I must be slower than normal this morning; I've read your post several times now and I'm still not sure what you're telling us. Are you saying that the firing pin hit the primer hard enough to set back the shoulder of the cartridge? Then you say you would pull the bullet to engage the rifling and shoot it to get the brass. Well if you initially intended to shoot the round without the bullet engaging the rifling, you must be increasing the COAL to make up for the excessive headspace of the cartridge with the set back shoulder, so the firing pin strikes the primer with sufficient force to fire the round.
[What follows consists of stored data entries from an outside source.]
DFT results

| compound | space group | case | functional | remark | result |
|---|---|---|---|---|---|
| polar orthorhombic (Pca21) HfO2 with Zr on 75% of the cation sites, with the dopants filling adjacent cation planes in turn, normal to the polar phase's b axis | - | stress-free, Zr24Hf8O64 cell, uniform polarization reversal with the polar and spacer layers swapping roles | r²SCAN+rVV10 | another path to the same state is lower | volume per cation at the transition state 36.08 Å³; computed band-gap energy (at the transition state) 5.18 eV |
| dimerized (100) face of Si0.5Ge0.5, each dimer carrying OH on its silicon atom and H on its germanium atom, with the OH groups zigzagging from side to side along the row | - | O atom (in C2H4O2; bonded to H and C; accepting an H bond from O) of reacted acetic acid (inserted into a surface Ge-Si bond), surface concentration Γ = 0.82 nm⁻² | PBEsol ΔSCF on r²SCAN+rVV10 geometries | one random arrangement of the alloy; other products may be lower | E_B(O 1s) (adsorbate-free surface E_vac = 0, calibrated to one experimental line) 537.58 eV |
| a-HfO2 (6.7 OH/nm²) | - | reaction O-H* + HfCl4 → O-HfCl3* + HCl at a full inhibitor layer of iodoethane (bound by EtI → C2H5* + I*; 1.7 per nm²), less one molecule per cell,, 10 Pa gas pressure, 1.19 nm² cell | transition-state theory on r²SCAN+rVV10 | not checked against measurements; one patch of a glass that a learned potential made; with estimated vibrations | log10 of the desorption rate constant of the gaseous product in s⁻¹ at 250 °C 9.2; log10 of the reaction probability per surface collision at 250 °C 0.0 |
| Cu(111) (clean surface) | - | reaction HfCp(NMe2)3 → C11H22HfN3* + H* (by C-H scission; HfCp(NMe2)3 = (cyclopentadienyl)tris(dimethylamido)hafnium) at a full inhibitor layer of benzenethiol (bound by PhSH → C6H5S* + ½ H2; 5.4 per nm²), less one molecule per cell,, simulation cell cross-section 1.48 nm² | rev-vdW-DF2//r²SCAN+rVV10 | not checked against measurements; a higher saddle may lie on the way; a surface atom is drawn up, over an unknown barrier; an unconfirmed saddle | ΔE‡ relative to the separated reactants 2.38 eV; activation barrier relative to the adsorbed state 2.97 eV; E_TS(inhibited) − E_TS(uninhibited), each at its best site 2.73 eV |
| amorphous InGaZnO4 | - | Ga atom (neighbours O at 1.84, 1.86, 1.88 and 1.88 Å; nearest metal In at 2.93 Å; 2.84 Å from the defect) at interstitial H (charge +1; as a hydroxyl; nearest metals Ga at 2.5 Å, Zn at 2.5 Å, Zn at 2.7 Å, Ga at 2.7 Å and Ga at 2.8 Å) | HSE06 ΔSCF on r²SCAN geometries | not checked against measurements; a learned potential made the glass; includes a lasting rearrangement of the glass; without the cell's charged background, about 0.2 eV higher per unit of positive charge | Ga 2p binding energy relative to the average for gallium in the defect-free film 0.64 eV |
| m-Hf0.5Zr0.5O2 (-101) slab in vacuum (P21/c, 8 cation layers) | - | Hf and Zr alternating plane by plane, 1 surface O swapped one-for-one for NH on each side of a cell of area 35 Å² | r²SCAN on r²SCAN+rVV10 geometries | not checked against measurements; sensitive to the arrangement of H | absolute vacuum-level difference between the two surfaces 0.01 eV |
| free pair of neutral cobalt and lead atoms | - | lowest-energy electronic solution found, head-on encounter, energy as E_CM | scalar-relativistic MP2 | not checked against measurements; lacks spin-orbit coupling, which matters here; less sure, as one determinant describes the pair poorly; far from CCSD(T), as second order isn't enough | minimum interatomic separation R_min in a collision at 1 eV 1.748 Å; minimum interatomic separation R_min in a collision at 3 eV 1.687 Å; minimum interatomic separation R_min in a collision at 30 eV 1.386 Å |
| CH3CH(CH3)CH3 adsorbed on Al/Ni-terminated NiAl(110) | - | - | detailed balance with unit sticking on r²SCAN+rVV10//rev-vdW-DF2 | the same calculation in rev-vdW-DF2 missed its lab check on binding energies | lg(k_des/s⁻¹) at T = 200 °C 11.5; lg(k_des/s⁻¹) at T = 300 °C 12.0; lg(k_des/s⁻¹) at T = 400 °C 12.4 |
| bare Mo(110) slab | - | surface Mo atom (bonded to 10 Mo, and to O of the adsorbate; level with the adsorbate-free surface's top heavy atom; one of 3 alike) beside intact adsorbed tBuCOOH, surface concentration Γ = 0.89 nm⁻² | r²SCAN+rVV10 | - | length of the shortest molybdenum–molybdenum bond 2.64 Å; longest Mo–Mo bond length 3.17 Å; molybdenum–oxygen bond distance to the adsorbate 2.19 Å |
| bare m-ZrO2(-111) surface | - | F atom (bonded to 2 Zr of the surface) of reacted ClF3 (split into ClF (on O and Zr) and 2 × F (on Zr)), surface concentration Γ = 0.75 nm⁻² | HSE06 ΔSCF on r²SCAN+rVV10 geometries | not checked against measurements; other products may be lower | shift in fluorine 1s binding energy from the average for nonequivalent fluorine atoms bonded to chlorine in ClF3 vapor -3.52 eV |
| amorphous In-Zn oxide (In:Zn = 1:3) | - | In atom (bonded to 6 O; to 5 O without the defect; 3.85 Å from the defect) at an O vacancy holding one H (charge +1; as H on metal; the missing O was bonded to 1 In and 3 Zn; nearest metals Zn at 1.9 Å, Zn at 2.0 Å, In at 2.3 Å, Zn at 2.4 Å and Zn at 3.1 Å) | r2SCAN | such values missed their lab check, which had only other elements; a learned potential made the glass | nuclear quadrupole interaction constant C_Q(¹¹⁵In) 268 MHz; EFG asymmetry parameter η 0.43 |
| amorphous ternary oxide containing indium and gallium in a mole ratio of 1 to 5 | - | In atom (neighbours O at 2.08, 2.10, 2.15, 2.23 and 2.25 Å; nearest metal Ga at 3.08 Å; 3.14 Å from the defect) at interstitial H (charge 0; as H on metal; nearest metals Ga at 2.2 Å, Ga at 2.9 Å, In at 3.1 Å, Ga at 3.3 Å and Ga at 3.3 Å) | HSE06 on r²SCAN geometries | a learned potential made the glass; the structure isn't a minimum in HSE06; this method's Ga and In couplings were 30 to 70% too small in two measured radicals; the isotropic part lacks core polarization; this form is never the stable one in HSE06 | isotropic part of the ¹¹⁵In hyperfine tensor -19.0 MHz; principal value of A(¹¹⁵In) with the smallest magnitude -18.5 MHz; principal value of A(¹¹⁵In) with the second-largest magnitude -18.8 MHz; largest-magnitude principal value of the ¹¹⁵In hyperfine tensor -19.6 MHz |
| an O vacancy near the interface of nitrided SiO2 on Si(001) | - | 0.2 Å into the amorphous SiO2 from interface 1, total charge 0, reaction: Si-Si + H2 → Si-H + H-Si | HSE06 | one path at one site in one model; an end point may not be fully relaxed; more than one step, with one saddle converged; the path dips below its start; not checked against measurements | E_a (forward) 1.52 eV |
| bare Pd(111) slab | - | surface Pd atom (bonded to 9 Pd, and to Si of the adsorbate; 0.1 Å above the adsorbate-free surface's top heavy atom) beside the adsorbed product of the step SiMe3(NMe2) → SiMe3* + NMe2*, surface concentration Γ = 0.95 nm⁻² | r²SCAN on r²SCAN+rVV10 geometries | the product may have lower forms | Pd Bader charge (ground state) -0.47 e; atoms-in-molecules (AIM) charge on Pd with the core vacancy present and its charge counted -0.22 e |
| interstitial H near the interface of pseudomorphic Si0.5Ge0.5 on Si(001) | - | 0.0 Å into the Si from interface 1, bonded to 1 Ge + 1 Si at charge +1, bonded to 1 Si at charge -1 | HISS | one site in one model; shallow levels aren't counted | equilibrium charge state with E_F = E_VBM of Si0.5Ge0.5 1 e; stable charge state for the Fermi level at the Si0.5Ge0.5 conduction band minimum -1 e |
| AuCu3-type YPd3 | - | relaxed using the r2SCAN functional | HSE06 | - | average Fermi velocity 8.89 ×10⁵ m/s |
| cadmium(II) sulfide | No. 186 | I2 stacking fault on (0001) | r2SCAN | - | dilatation normal to the fault plane 0.011 Å; electron potential energy discontinuity at the fault, positive if higher on the cation-face side -0.079 eV |
| dipolar dissociation (DD) channel e⁻ + Zr(NCO)4 → [NCO]⁻ + [Zr(NCO)3]⁺ + e⁻ (gas phase) | - | - | ωB97M-V//ωB97X-D3(BJ) | not checked against measurements | thermochemical reaction threshold ΔE(0 K) 8.89 eV |
| amorphous In-Ga-Zn-O (In:Ga:Zn = 1:3:2) | - | In atom (neighbours O at 2.08, 2.13 and 2.13 Å; nearest metal Ga at 3.01 Å; 1.65 Å from the defect) with the most spin in its sphere at an O vacancy (charge +1; the missing O was bonded to 2 In, 1 Ga and 1 Zn; nearest metals In at 1.7 Å, Ga at 1.8 Å, Zn at 2.6 Å, In at 2.6 Å and Ga at 3.7 Å) | HSE06 on r²SCAN geometries | not checked against measurements; a learned potential made the glass; this method's Ga and In couplings were 30 to 70% too small in two measured radicals; the isotropic part lacks core polarization; this form is never the stable one in HSE06 | isotropic part of the ¹¹⁵In hyperfine tensor 3175 MHz; principal value of A(¹¹⁵In) with the smallest magnitude 3074 MHz; principal value of A(¹¹⁵In) with the second-largest magnitude 3080 MHz; largest-magnitude principal value of the ¹¹⁵In hyperfine tensor 3370 MHz |
| CsCl-type IrAl(110) on both sides of 7 atomic planes of Ta-terminated rock-salt TaN(111) | - | layers named in order from the bottom, domain matching 8:12:8 in surface cells, strain within 3.2%, close-packed rows offset in azimuth by 7° then 7° relative to the preceding layer | RPBE | the same calculation in r2SCAN missed its lab check; an idealized interface; a layer is distorted or partly rebuilt | work of adhesion at the upper TaN/IrAl interface 3.84 J/m2 |
| the second transition state in the aqueous cleavage of the Si-Si bond of Si(OH)3-SiH3 (a cluster model of silicon) by water (helped by H3PO4) | - | 3 further explicit waters, etchant at 1 mol/L, associative path; at this point: Si-Si breaks and 3 H transfers | ωB97M-V/SMD//B3LYP-D4 | - | Wiberg index of the scissile Si–Si bond to the leaving group 0.25; IAO net charge q(Si) of the central atom 1.86 e; IAO atomic charge on the departing Si atom -0.25 e |
| bare RuAl (110) substrate | - | surface Al atom (bonded to 8 Ru and 6 Al; 2.1 Å below the surface's top heavy atom; one of 8 alike) | r²SCAN ΔSCF on r²SCAN+rVV10 geometries | its lab check passed, but had no case like this; its calibration, in a metal, may not carry over | Al 2p3/2 binding energy (referenced to the Fermi level, calibrated to one measured line) 71.68 eV |
| one Ir atom on free-standing monolayer 1T-HfSe2 with one Se vacancy in the upper face | - | at the transition state for passing through | r²SCAN+rVV10 | - | E_def(sheet) 1.16 eV |
| bixbyite indium sesquioxide | No. 206 | Al substituting for In (AlIn), In(S6) site, q = 0 | r²SCAN + T-matrix and Boltzmann transport | this method missed its lab check | κ_L at room temperature with 1 × 10¹⁷ defects/cm³ 13.4 W/(m·K); κ_lat(300 K) at a defect concentration of 1×10¹⁸ cm⁻³ 13.4 W/(m·K); phonon thermal conductivity at room temperature and a defect density of 1 × 10¹⁹ cm⁻³ 13.3 W/(m·K); lattice thermal conductivity at room temperature for a defect concentration of 1 × 10²⁰ cm⁻³ 12.6 W/(m·K); lattice thermal conductivity at room temperature for a defect concentration of 1 × 10²¹ cm⁻³ 9.45 W/(m·K) |
| single Sb atom on freestanding pristine monolayer 1T-PtSe2 | - | - | RPBE on r²SCAN+rVV10 geometries | not checked against measurements; a trap on the path costs more to leave | out-of-plane migration barrier through the layer from the landing site 1.88 eV |
| bare WC(0001), ending in W | - | reaction SiMe3(NMe2) → C5H14NSi* + H* (by C-H scission; SiMe3(NMe2) = (dimethylamino)trimethylsilane), 10 Pa gas pressure, 0.88 nm² cell | transition-state theory on rev-vdW-DF2//r²SCAN+rVV10 | this method missed its lab check on sticking probabilities; a lower, reacted state exists | Arrhenius parameter E_a for the rate constant from the adsorbed state at 250 °C 0.18 eV; base-10 logarithm of the unimolecular rate constant from the adsorbed state in s⁻¹ at 250 °C 10.1; lg(k_rev/s⁻¹), T = 250 °C -4.5; log10 of the reaction probability per surface collision at 250 °C 0.0 |
| reactant complex of the gas-phase abstraction Co(tmeda)Cl2 + H → Co(CH3N(CH2)CH2CH2N(CH3)CH3)Cl2 + H2 | - | triplet; tmeda: tetramethylethylenediamine | ωB97X-D3(BJ) | - | C–H distance (bond broken in the reaction) 1.10 Å; MBO(C–H) for the bond broken during the reaction 0.95; interatomic distance for the H-H bond made in the reaction 2.56 Å; MBO(H–H) for the bond made in the reaction 0.00 |
| gaseous PMe(iPr) | - | name: isopropyl(methyl)phosphorus | ωB97M-V//ωB97X-D3(BJ) | not checked against measurements | electron affinity (adiabatic) 0.78 eV |
| amorphous In-Ga-Zn-O (In:Ga:Zn = 3:1:2) | - | Zn atom (bonded to 4 O; 3.57 Å from the defect) at an O vacancy holding one H (charge -1; as H on metal; the missing O was bonded to 2 In and 1 Ga; nearest metals Ga at 1.8 Å, In at 2.2 Å, In at 2.4 Å, Ga at 3.4 Å and Zn at 3.5 Å) | r2SCAN | not checked against measurements; a learned potential made the glass; it may ionize in a larger cell; metals trap two of the electrons, and in HSE06 such forms are almost never as stable as charge +1; without the cell's charged background, about 0.2 eV higher per unit of positive charge; with the core hole its sign may differ | initial-state Zn 1s core-level binding energy shift relative to the Zn average in the defect-free film -0.17 eV; initial-state ΔBE(Zn 1s) vs. the same atom without the defect -0.43 eV |
| one bismuth atom on a free-standing graphene sheet with a single carbon vacancy | - | at the site where it adsorbs | r²SCAN+rVV10 | - | Bi Bader charge 1.06 e; Bi magnetic moment (Hirshfeld) 0.02 Bohr magnetons; net magnetic moment (spin) 1 Bohr magnetons; nearest-neighbour Bi–C distance 2.18 Å |
| a single Mn adatom on bare β-Si3N4(0001) | - | - | rev-vdW-DF2 | the same calculation in r2SCAN+rVV10 missed its lab check on barriers; the surface is metastable, as it has a lower form | activation energy for adatom hopping along the easiest direction 1.347 eV |
| amorphous Ga-Zn oxide (Ga:Zn = 5:1) | - | O atom (bonded to 2 Ga; 3.70 Å from the defect) at an O vacancy (charge +2; the missing O was bonded to 1 Ga and 2 Zn; nearest metals Ga at 2.3 Å, Zn at 2.9 Å, Ga at 2.9 Å, Zn at 2.9 Å and Ga at 3.3 Å) | r2SCAN | not checked against measurements; a learned potential made the glass; without the cell's charged background, about 0.2 eV higher per unit of positive charge; with the core hole its sign may differ | initial-state O 1s core-level binding energy shift relative to the O average in the defect-free film -1.08 eV; initial-state ΔBE(O 1s) vs. the same atom without the defect -0.01 eV |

Take it from me, no matter how fast the firing pin is driven, it cannot set back the cartridge case shoulder; the firing pin would pierce the primer, and compress the anvil and soft priming compound into bottom of the primer pocket long before there as any deformation to the shoulder. I submit that if your cartridge has enough movement in the chamber to result in a misfire, you have created dangerously excessive headspace when you resize, or your rifle chamber has excessive headspace, and you have misinterpreted this as a set back shoulder. But check the height of your shell holder to ensure its within spec, and if it, and the length of your resizing die are correct, I urge you to get a gunsmith to check your rifle's chamber dimensions.
 
The first thing to do is strip down the bolt and give it a good internal cleaning with solvent and a brush. At the same time you can easily check and measure firing pin protrusion. There are any number of reasons for a FTF but in effective troubleshooting you have to shot art at the beginning. That's it's basically new doesn't rule this out, if anything thing it makes it more likely to be the problem.